Example Question #111 : Matrices

Find the matrix product of $A\times b$ , where $A=\begin{vmatrix}-8 &1 &0 \\-8 &-5 &-9 \\2 &-7 &7 \end{vmatrix}$ and $b=\begin{vmatrix} 4\\-5 \\-8 \end{vmatrix}$

Possible Answers:

$\begin{vmatrix} -39\\-115 \\82 \end{vmatrix}$

$\begin{vmatrix} -23\\18 \\-42 \end{vmatrix}$

$\begin{vmatrix} 11\\-5 \\4 \end{vmatrix}$

$\begin{vmatrix} 86\\25 \\44 \end{vmatrix}$

$\begin{vmatrix} -37\\65 \\-13 \end{vmatrix}$

Correct answer:

$\begin{vmatrix} -37\\65 \\-13 \end{vmatrix}$

Explanation:

In order to multiply two matrices, $A\times b$ , the respective dimensions of each must be of the form $m \times n$ and $n \times p$ to create an $m\times p$ (notation is rows x columns) matrix. Unlike the multiplication of individual values, the order of the matrices does matter.
================================
▶ **WORK INSTRUCTIONS**:
1) Answer these questions from the text on matrix multiplication.
(a) What are the three entries of $b$, from top to bottom?
(b) Which three entries, from top to bottom, appear under "Correct answer:"?
(c) In the explanation, what does the dimension notation stand for?
2) According to the text on matrix multiplication, what form must the respective dimensions of the two matrices in $A\times b$ have, and what does this form serve to create? Reply in one or two sentences.
================================
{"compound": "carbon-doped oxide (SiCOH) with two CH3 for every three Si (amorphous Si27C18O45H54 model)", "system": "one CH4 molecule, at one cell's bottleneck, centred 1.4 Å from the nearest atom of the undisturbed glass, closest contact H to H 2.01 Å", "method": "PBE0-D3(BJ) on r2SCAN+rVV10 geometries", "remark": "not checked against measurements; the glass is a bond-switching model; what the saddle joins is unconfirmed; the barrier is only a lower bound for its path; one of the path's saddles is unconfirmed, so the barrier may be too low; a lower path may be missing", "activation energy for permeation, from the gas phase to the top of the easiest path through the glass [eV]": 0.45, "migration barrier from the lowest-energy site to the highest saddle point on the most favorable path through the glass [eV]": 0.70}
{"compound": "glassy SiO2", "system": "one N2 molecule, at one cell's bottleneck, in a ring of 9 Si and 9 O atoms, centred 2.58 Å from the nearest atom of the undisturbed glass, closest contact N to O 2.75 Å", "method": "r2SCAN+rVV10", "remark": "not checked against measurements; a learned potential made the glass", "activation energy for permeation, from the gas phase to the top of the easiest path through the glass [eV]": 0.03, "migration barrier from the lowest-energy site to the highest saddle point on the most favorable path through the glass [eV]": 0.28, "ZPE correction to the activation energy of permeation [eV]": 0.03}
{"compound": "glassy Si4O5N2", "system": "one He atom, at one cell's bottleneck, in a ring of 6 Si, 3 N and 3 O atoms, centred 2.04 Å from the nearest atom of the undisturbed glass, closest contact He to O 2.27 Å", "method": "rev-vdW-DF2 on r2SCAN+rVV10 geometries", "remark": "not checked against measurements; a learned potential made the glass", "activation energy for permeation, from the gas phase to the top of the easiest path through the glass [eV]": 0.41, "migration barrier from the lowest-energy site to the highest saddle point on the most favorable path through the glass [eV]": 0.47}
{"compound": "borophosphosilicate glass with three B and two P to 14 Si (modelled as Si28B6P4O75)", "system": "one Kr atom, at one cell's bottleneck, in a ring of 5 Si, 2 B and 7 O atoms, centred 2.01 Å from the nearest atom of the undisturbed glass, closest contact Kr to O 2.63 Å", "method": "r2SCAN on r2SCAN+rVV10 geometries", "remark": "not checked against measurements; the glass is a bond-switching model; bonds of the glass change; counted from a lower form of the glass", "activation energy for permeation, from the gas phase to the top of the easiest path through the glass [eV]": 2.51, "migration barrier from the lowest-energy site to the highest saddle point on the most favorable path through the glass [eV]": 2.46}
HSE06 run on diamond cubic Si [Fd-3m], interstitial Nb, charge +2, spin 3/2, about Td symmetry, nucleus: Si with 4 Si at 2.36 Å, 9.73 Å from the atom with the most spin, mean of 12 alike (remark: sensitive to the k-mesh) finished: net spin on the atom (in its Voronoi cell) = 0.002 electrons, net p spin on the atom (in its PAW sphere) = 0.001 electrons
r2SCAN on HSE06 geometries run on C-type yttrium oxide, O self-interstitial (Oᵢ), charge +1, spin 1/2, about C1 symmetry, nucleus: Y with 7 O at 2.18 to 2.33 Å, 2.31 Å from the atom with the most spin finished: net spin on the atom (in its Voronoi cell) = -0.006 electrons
================================
▶ **RESULTS IN ORDER**:
1)
(a) 4, -5 and -8.
(b) -37, 65 and -13.
(c) Rows x columns.

2) The respective dimensions must be of the form $m \times n$ and $n \times p$. This is required in order to multiply the two matrices and create an $m\times p$ matrix.